State senator who is member of Oglala Lakota Tribe is chosen for ‘courage’ award from Standing Bear group

LINCOLN — State Sen. Tom Brewer of Gordon, a member of the Oglala Lakota Tribe, is being honored for his involvement in several Native American initiatives.
The Chief Standing Bear Project has chosen Brewer for its annual “Prize for Courage” to be awarded during a banquet on Indigenous People’s Day, Oct. 9, in Lincoln.
Larry Dwyer, a board member of the Project and an author who has written about Standing Bear, said that Brewer has been a “great leader” on Native American causes during his seven years in the Nebraska Legislature.

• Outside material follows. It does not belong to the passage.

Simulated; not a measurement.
{"material": "R-3m KPrO₂(0001) on Imma Zn₂SnO₄(101) [spinel (111)]", "family": "junctions of semiconductors and insulators", "design": {"substrate": "Zn2SnO4", "film": "KPrO2", "fit": 1}, "method": "One abrupt interface between two stoichiometric slabs in vacuum, at 0 K, with the film strained to the substrate. Indices are on the axes of each space group's standard setting. Each crystal was relaxed beforehand in r²SCAN+rVV10 in VASP. The learned potential PET-MAD ranked its faces and endings, and with D3 chose the arrangement, and but for magnetic metals and some other magnets set the film's thinning and inner displacements and each slab's far face, which DFT holds as they are. r²SCAN+rVV10 in our DFT code (PAW, 480 eV, dipole correction) relaxed up to 6 Å on each side of the interface, and the same atoms of each slab alone, for up to three pairs of endings. The values are those of the pair with the highest work of separation less the cost of its two cuts, which is the potential's less what the bare slabs gain in DFT. Band edges are those of the unstrained bulk crystals in HSE06, plus any spin–orbit shift from r²SCAN in VASP, lined up by the atoms' potentials in each slab's middle, and followed to the interface along any field there.", "check_against_measurements": {"summary": "The valence offsets were compared with published measurements on 103 pairs, whatever face was measured, and the conduction offsets on 40, many of them derived from measured gaps. They were 0.91 and 0.93 eV off (root mean square). Half of the valence offsets were within 0.38 eV, but 19 missed by over 1 eV, and the worst by 3.9 eV. Sorted afterwards, those with a face that is said to be made neutral by a partly filled plane, or with a warning of a field, did no better than predicting no change, and those with a gap of over 6 eV were about 1.2 eV off. The work and the dipole are unchecked. About a fifth of the library was added after this comparison: most of its magnets, ordered alloys and semimetals, every crystal of over 24 atoms, and those with Pr, Nd or a noble gas.", "properties": {"valence offset": {"bar": "missed, with a mean error in a change of 0.92 eV, against a bar of 0.35 and 1.76 for predicting no change", "least_change_taken_as_resolved": "0.95 eV"}, "conduction offset": {"bar": "missed, with a mean error in a change of 0.70 eV, against a bar of 0.35 and 1.42 for predicting no change", "least_change_taken_as_resolved": "0.95 eV"}}}, "known_limit": "Our DFT code often warns that a k-mesh, which is shifted off Γ, lacks the crystal's symmetry. For 107 bulk crystals with that warning, the HSE06 gaps were within 0.1 eV of VASP's. Its effect on the slabs is untested.", "warnings": ["The 4f electrons of Pr are held in the core, as for a trivalent atom, by pslibrary's PAW files with an added f projector that was set by agreement with VASP.", "Zn₂SnO₄ is a small ordered cell, which stands for a crystal whose mixed atoms are usually disordered. Its gap and band edges may differ from a random one's by a few tenths of an eV.", "In real KPrO₂, 4f levels can lie inside this gap, which may then be narrower by over 1 eV, with a higher valence edge, and neither code has them.", "Nothing tests how far the two crystals would react in time, or whether this interface could be grown. Other faces, endings or oxygen contents can give very different values."], "caution": "Some of these results are doubtful; see the notes after them.", "substrate": {"formula": "Zn2SnO4", "space_group": "Imma", "lattice_lengths_A": [5.984, 6.236, 8.66], "face": "(101)", "cells_in_the_ending": 2, "outer_planes_before_relaxing": "Zn, Zn₂ at 0.7 Å, O₈ at 1.3 Å, Zn₂Sn₄ at 2.5 Å", "on_the_relaxed_bare_face": "each element's outermost atom lies at a depth of 0.0 Å for Zn, 0.9 Å for O and 2.1 Å for Sn", "hse06_gap_eV": 2.82, "r2scan_rvv10_gap_without_spin_orbit_coupling_eV": 1.53, "spin_orbit_coupling_included": true, "bare_ionisation_energy_eV": 6.17, "bare_electron_affinity_eV": 3.35}, "film": {"formula": "KPrO2", "space_group": "R-3m", "lattice_lengths_A": [3.647, 3.647, 18.618], "face": "(0001)", "cells_in_the_ending": 2, "outer_planes_before_relaxing": "K, O₂ at 1.9 Å", "on_the_relaxed_bare_face": "each element's outermost atom lies at a depth of 0.0 Å for K, 1.5 Å for O and 2.7 Å for Pr", "note": "The lattice lengths are the unstrained crystal's, and the bare levels the strained film's.", "hse06_gap_eV": 5.02, "r2scan_rvv10_gap_without_spin_orbit_coupling_eV": 4.01, "spin_orbit_coupling_included": true, "bare_ionisation_energy_eV": 2.38, "bare_electron_affinity_eV": -2.64}, "fit": "6 cells of KPrO₂(0001) on 2 of Zn₂SnO₄(101), with [1-100] along [1-1-1], in 65.6 Å² and 212 atoms; the film is strained by −1.3% and −3.8% in the plane and +1.9% along its normal", "values": {"valence_offset_eV": 1.26, "conduction_offset_eV": 3.47, "work_of_separation_J_per_m2": 1.36, "shortest_distance_across_A": 1.81, "interface_dipole_eV": -2.52, "alignment": "staggered (type II), with the lower conduction edge in Zn₂SnO₄ and the higher valence edge in KPrO₂"}, "standard_errors": {}, "definitions": {"valence_offset_eV": "The film's valence edge less the substrate's.", "conduction_offset_eV": "The film's conduction edge less the substrate's.", "work_of_separation_J_per_m2": "The energy to part the interface into two relaxed slabs, with the film still strained.", "shortest_distance_across_A": "The shortest distance between an atom of the substrate and one of the film.", "interface_dipole_eV": "How far joining raises the film's levels against the substrate's, from where a common vacuum level puts them."}, "search": ["the learned potential PET-MAD, with D3's dispersion, relaxed 32 placings, and has a work of separation of 1.56 J/m² for this one", "Zn₂SnO₄(101) is made neutral by a partly filled outer plane, and ends, before relaxing and in 2 cells of its face, in Zn, Zn₂ at 0.7 Å, O₈ at 1.3 Å, Zn₂Sn₄ at 2.5 Å", "KPrO₂(0001) is made neutral by a partly filled outer plane, and ends, before relaxing and in 2 cells of its face, in K, O₂ at 1.9 Å", "Zn₂SnO₄'s indices are on its ordered cell's axes, and its (101) is the (111) face of its parent spinel", "the potential has no spin, and was given La in place of Pr"], "other_endings": [], "bonding": "shortest distance across 1.81 Å (O–Zn, the film's atom first); contacts within 1.17 times their covalent radii and 0.7 Å of both atoms' shortest: O–Zn 1.5 per nm² at 1.81 Å, K–O 10.7 per nm² at 2.56–3.00 Å, K–Zn 3.0 per nm² at 3.20–3.21 Å", "structure": {"cell_A": [[-2.939, 5.365, 0.0], [-9.296, -5.365, 0.0], [0.0, 0.0, 57.6]], "symbols": "Zn Zn Zn O O O O O O O O Zn Sn Sn Zn Sn Sn O O O O O O O O Zn Zn Zn Zn Zn Zn O O O O O O O O Zn Sn Sn Zn Sn Sn O O O O O O O O Zn Zn Zn Zn Zn Zn O O O O O O O O Zn Sn Sn Zn Sn Sn O O O O O O O O Zn Zn Zn Zn Zn Zn O O O O O O O O Zn Sn Sn Zn Sn Sn O O O O O O O O Zn Zn Zn Zn Zn Zn O O O O O O O O Zn Sn Sn Zn Sn Sn O O O O O O O O Zn Zn Zn K O O Pr Pr O O K K O O Pr Pr O O K K O O Pr Pr O O K K O O Pr Pr O O K K O O Pr Pr O O K K O O Pr Pr O O K K O O Pr Pr O O K K O O Pr Pr O O K K O O Pr Pr O O K", "substrate_atoms": 140, "positions_from_the_learned_potential_A": [[-8.64, -0.34, 6.97], [-8.95, -3.84, 7.8], [-5.72, 1.66, 7.78], [-1.22, 0.62, 8.02], [-8.89, -1.94, 7.88], [-7.39, 0.72, 7.85], [-5.74, 3.48, 7.97], [-10.18, 0.59, 7.86], [-4.17, 0.65, 7.99], [-2.55, 3.33, 8.06], [-5.85, -1.99, 8.12], [-7.27, -1.12, 9.3], [-8.78, 1.63, 9.14], [-10.42, -1.15, 9.16], [-4.16, 4.21, 8.94], [-2.67, 1.54, 9.06], [-4.25, -1.08, 9.06], [-8.86, -0.19, 10.19], [-2.79, -0.18, 10.27], [-10.46, -2.86, 10.3], [-7.3, 2.49, 10.29], [-7.28, -2.9, 10.32], [-11.84, -0.32, 10.31], [-4.04, 2.52, 10.28], [-5.73, -0.32, 10.33], [-8.88, -3.86, 10.94], [-5.61, 1.56, 10.91], [-5.78, -1.98, 11.6], [-2.7, 3.38, 11.56], [-8.97, -0.12, 12.28], [-2.85, -0.12, 12.28], [-10.57, -1.11, 12.89], [-8.87, 1.76, 12.89], [-4.45, -1.11, 12.89], [-2.76, 1.76, 12.89], [-7.32, -1.1, 12.9], [-4.14, 4.26, 12.9], [-8.91, -3.78, 12.9], [-5.74, 1.59, 12.9], [-7.31, 2.52, 14.05], [-5.84, -0.16, 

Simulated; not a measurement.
{"formula": "LaScPt2Si2", "space_group": "P-3m1", "property": "Bader charges", "method": {"name": "r²SCAN, with Bader's analysis of the density", "program": "our DFT code", "known_error": "In our tests on over 100 crystals, our DFT code's and VASP's mean charges of an element differed by 0.01 e in the median, and by about 0.3 e at most, in perchlorates, where our DFT code's match a calculation with all the electrons."}, "notes": ["A Bader charge is not an oxidation state: in a salt it's usually smaller, and in an alloy it also counts how the atoms share the space.", "Our own script averages the atoms' charges, and gives any maximum of the density on a bond between two like atoms of a non-metal or metalloid to those atoms.", "Electrons between the atoms, as in an electride, count as an atom's unless the density has a maximum there.", "The values leave out spin–orbit coupling."], "structure": {"cell": {"a": 4.298, "c": 7.219}, "sites": [["La", "1a", 0, 0, 0], ["Sc", "1b", 0, 0, 0.5], ["Pt", "2d", "1/3", "2/3", 0.3085], ["Si", "2d", "1/3", "2/3", 0.6999]], "relaxed_in": "r²SCAN", "starting_structure": "a calculated one from the Alexandria database"}, "values": {"mean_charges_e": {"La": 1.66, "Sc": 1.64, "Pt": -1.71, "Si": 0.06}, "mean_basin_volumes_Å3": {"La": 21.9, "Sc": 9.8, "Pt": 25.3, "Si": 16.6}}, "ground_state": {"method": "r²SCAN", "program": "our DFT code", "energy_above_hull_meV_per_atom": 9, "magnetic_order": "none"}, "run_times": {"this_property": ["Our DFT code, r²SCAN single point with Bader charges (6 atoms, 972 k-points): 19 s on 4 vCPUs (AMD EPYC)."]}}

Those efforts include getting a Standing Bear statute installed in the National Statutory Hall at the U.S. Capitol and getting a state office building in Lincoln renamed after the Ponca chief. Brewer also assisted in designating a 22-mile segment of a hike-bike trail south of Beatrice as the “Chief Standing Bear Trail,” to mark the route of the Ponca Tribe when it was removed from its reservation in northeast Nebraska in 1877.
The courage award was established a year ago, when it was given to actor Wes Studi.
Brewer grew up near the Pine Ridge Indian Reservation, graduating from Gordon High School and earning a degree from Doane College.

(Courtesy of Tom Brewer)
He enlisted in the Nebraska National Guard in 1977. During his military career, he served in wars in Iraq and Afghanistan and was wounded twice during deployments, leading to two Purple Hearts, a Bronze Star and the Secretary of Defense medal of freedom.
He also led a military response team following Hurricane Katrina in New Orleans. His team rescued more than 600 people.
Brewer, who is married with two grown children, was first elected to the State Legislature in 2016, then re-elected in 2020.
In the past three years, he has led a contingent of state lawmakers in a climb up Mount Kilimanjaro, and conducted three humanitarian missions to Ukraine.
Tickets for the Chief Standing Bear Project dinner, which will be held at the Lied Center for Performing Arts, are available via the project’s website.
The Chief Standing Bear Project was established to honor the Ponca chief, who some call “the Martin Luther King” of civil rights for Native Americans. Standing Bear famously won a court ruling in 1879 that recognized that Native Americans were “persons” under U.S. law.